Assignment
What does the email thread on issue reports say about these points?
1. How much longer would it take Kenney to attach the tests while creating an issue?
2. In which project is creating a context described as mandatory?
3. Which version was created so that technical issues wouldn't be polluted by documentation issues?

*** Opening of Extract ***

2007-06-15 Thread Jason van Zyl


On 15 Jun 07, at 4:27 AM 15 Jun 07, Kenney Westerhof wrote:


Hi,

I'd like to ask that issues reported by PMC members and core  
developers

get less strict reviews.


Well, you would most likely assign them to a version/component and  
possibly assign them to yourself so they wouldn't end up in the  
review pile. That category is really for incoming issues.



When I find an issue that's rather complex I usually describe
how to reproduce it, but I lack the time to write sample projects, at
least when reporting. When i get around to it I reproduce the issue  
and fix
it in svn - I normally don't attach tests since I can commit in  
core, and i think

that goes for more developers.


If you're keeping track that's fine but if you want anyone else to  
work on it you need to be able to reproduce it. And you need to take  
the sample project and turn it into tests or and IT.




Anyway, the incomplete resolution is fine, but closing them will  
make them rather hard to find back. Maybe we could just assign  
these issues to the
reporters instead, status to 'feedback' or 'incomplete', 'on hold'  
or whatever.


The reporters will get email when it's closed and see the message.



In the future I'll try to attach the tests as I create the issue,  
though that'll
take me 30 mins more and when I'm in time pressure I feel it's  
better to report
the issue so it doesn't slip my mind, than to not do it at all  
because of the high

overhead.


It makes you think about it. If you don't report with a project then  
it's going to take someone else an hour to guess at the exact project  
structure that caused the failure. I think what they do in Mylar  
where creating a context is mandatory, and providing some form of  
test so that the whole environment is setup to deal with the issue.  
We're not quite there but trying to look at complete issues I now  
feel is a waste of my time, and waste of anyone else's time trying to  
fix an issue. The users who get attention will be those that make the  
effort to provide us with tests. It's that simple. We don't have  
infinite free time and at least will help those who make the effort  
right now because we need the information.


Could we make this easier in the future? Absolutely, taking a  
standard stack trace or specially formatted "core dump" that we can  
read with a utility we could do at some point which might help us  
pinpoint a problem very quickly but ultimately we need a project as a  
basis for a test. Are we going to be more productive taking 10 issue  
in a month with good samples and use cases, or a 100 crap issues that  
provide almost nothing except a stack trace and a one liner. If  
someone can't take the time to write a couple sentences and provide a  
project I'm not looking at it.




wdyt?

-- Kenney

Jason van Zyl wrote:

Hi,
The 2.0.7 release will go out tomorrow, and in order to get some  
decent vote feedback it would be good to clean up JIRA so that we  
have an accurate 2.0.x list people can vote on for issues they  
would like fixed in 2.0.8. I created a "Documentation" version so  
that technical issues wouldn't be polluted by documentation  
issues. I also created a "Reviewed Pending Version Assignment"

*** Close of Extract ***
*** Opening of Entries provided ***

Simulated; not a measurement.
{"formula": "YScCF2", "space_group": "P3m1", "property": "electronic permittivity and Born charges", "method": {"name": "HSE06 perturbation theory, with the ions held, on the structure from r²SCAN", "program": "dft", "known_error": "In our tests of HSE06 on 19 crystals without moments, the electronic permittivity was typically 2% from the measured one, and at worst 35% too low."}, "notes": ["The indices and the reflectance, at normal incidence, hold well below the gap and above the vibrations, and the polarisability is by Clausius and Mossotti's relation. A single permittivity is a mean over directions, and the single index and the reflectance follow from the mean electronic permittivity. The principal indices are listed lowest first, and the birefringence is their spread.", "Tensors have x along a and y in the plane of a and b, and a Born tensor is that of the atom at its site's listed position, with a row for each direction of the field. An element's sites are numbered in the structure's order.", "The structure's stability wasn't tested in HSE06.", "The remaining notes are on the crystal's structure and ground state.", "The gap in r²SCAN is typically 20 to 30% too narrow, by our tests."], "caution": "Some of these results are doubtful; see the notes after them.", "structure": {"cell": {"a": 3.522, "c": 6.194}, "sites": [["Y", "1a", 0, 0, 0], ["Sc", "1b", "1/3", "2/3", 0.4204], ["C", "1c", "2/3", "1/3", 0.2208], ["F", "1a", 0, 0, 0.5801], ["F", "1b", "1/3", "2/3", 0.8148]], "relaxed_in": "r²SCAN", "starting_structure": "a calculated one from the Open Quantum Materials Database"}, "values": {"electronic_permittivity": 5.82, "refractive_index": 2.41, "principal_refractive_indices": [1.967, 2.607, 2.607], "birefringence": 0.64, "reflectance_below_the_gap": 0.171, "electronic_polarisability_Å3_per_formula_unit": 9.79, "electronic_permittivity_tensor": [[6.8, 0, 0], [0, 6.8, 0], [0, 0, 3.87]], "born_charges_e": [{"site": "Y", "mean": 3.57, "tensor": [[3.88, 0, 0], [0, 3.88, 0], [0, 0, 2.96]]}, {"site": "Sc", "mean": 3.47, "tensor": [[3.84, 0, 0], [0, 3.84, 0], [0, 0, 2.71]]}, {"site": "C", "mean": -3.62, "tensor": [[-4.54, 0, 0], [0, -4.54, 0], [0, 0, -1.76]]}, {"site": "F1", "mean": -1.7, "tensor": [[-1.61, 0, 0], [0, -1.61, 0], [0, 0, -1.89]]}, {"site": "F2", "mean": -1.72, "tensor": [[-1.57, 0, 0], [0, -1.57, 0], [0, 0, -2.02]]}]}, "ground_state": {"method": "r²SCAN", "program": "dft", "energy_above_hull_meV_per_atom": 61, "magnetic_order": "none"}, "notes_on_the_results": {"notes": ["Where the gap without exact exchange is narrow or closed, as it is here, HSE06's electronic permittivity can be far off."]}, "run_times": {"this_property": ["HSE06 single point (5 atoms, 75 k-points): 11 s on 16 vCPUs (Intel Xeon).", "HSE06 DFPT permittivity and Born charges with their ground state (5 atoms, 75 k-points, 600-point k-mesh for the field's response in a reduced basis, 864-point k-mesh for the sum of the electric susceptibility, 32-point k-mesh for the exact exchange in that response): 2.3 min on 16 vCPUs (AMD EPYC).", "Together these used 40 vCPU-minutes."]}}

*** Close of Entries provided ***
*** Opening of Entries provided ***

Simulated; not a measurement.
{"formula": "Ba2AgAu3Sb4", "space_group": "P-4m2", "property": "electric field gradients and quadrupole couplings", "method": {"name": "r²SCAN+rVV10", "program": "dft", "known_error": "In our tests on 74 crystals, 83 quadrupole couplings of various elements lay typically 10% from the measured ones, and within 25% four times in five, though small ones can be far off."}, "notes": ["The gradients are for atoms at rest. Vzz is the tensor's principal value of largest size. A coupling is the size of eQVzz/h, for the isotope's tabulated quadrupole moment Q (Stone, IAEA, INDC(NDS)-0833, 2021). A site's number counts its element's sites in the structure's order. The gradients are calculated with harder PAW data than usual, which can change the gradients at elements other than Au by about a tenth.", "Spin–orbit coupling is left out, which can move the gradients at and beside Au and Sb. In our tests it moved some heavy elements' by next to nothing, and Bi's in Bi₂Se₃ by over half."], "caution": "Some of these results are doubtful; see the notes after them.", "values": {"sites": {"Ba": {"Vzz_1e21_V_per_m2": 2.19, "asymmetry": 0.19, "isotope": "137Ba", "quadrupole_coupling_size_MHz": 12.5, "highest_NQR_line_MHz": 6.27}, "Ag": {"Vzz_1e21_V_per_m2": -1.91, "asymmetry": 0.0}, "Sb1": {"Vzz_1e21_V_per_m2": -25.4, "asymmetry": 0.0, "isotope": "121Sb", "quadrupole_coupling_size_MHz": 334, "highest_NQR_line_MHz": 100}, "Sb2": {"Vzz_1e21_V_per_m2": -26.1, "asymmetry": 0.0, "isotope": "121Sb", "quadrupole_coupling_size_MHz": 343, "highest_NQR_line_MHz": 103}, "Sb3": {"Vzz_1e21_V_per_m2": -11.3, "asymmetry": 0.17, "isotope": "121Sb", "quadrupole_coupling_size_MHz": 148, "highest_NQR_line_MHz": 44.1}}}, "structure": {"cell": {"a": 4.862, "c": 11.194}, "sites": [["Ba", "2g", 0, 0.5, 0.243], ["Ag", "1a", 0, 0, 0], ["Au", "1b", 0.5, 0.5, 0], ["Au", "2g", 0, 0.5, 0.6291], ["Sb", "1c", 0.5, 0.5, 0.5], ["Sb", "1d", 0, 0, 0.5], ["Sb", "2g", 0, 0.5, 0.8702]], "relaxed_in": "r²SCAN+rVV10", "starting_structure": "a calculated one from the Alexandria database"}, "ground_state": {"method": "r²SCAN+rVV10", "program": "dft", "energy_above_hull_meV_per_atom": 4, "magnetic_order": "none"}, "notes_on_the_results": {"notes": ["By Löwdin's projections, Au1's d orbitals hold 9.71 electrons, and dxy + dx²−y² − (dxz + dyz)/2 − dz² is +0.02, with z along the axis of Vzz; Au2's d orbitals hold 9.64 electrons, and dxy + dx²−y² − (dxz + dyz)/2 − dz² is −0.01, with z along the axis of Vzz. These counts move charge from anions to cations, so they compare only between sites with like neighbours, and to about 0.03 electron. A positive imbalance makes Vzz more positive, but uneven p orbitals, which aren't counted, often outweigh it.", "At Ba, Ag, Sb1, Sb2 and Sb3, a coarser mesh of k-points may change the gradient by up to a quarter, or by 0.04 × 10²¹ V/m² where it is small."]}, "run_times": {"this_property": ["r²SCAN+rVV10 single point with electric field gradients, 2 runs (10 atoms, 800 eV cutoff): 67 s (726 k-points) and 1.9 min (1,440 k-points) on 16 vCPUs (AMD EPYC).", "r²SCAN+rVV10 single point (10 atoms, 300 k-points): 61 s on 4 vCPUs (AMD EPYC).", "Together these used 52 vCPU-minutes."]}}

*** Close of Entries provided ***

Your solution
1. 30 minutes more
2. Mylar
3. The "Documentation" version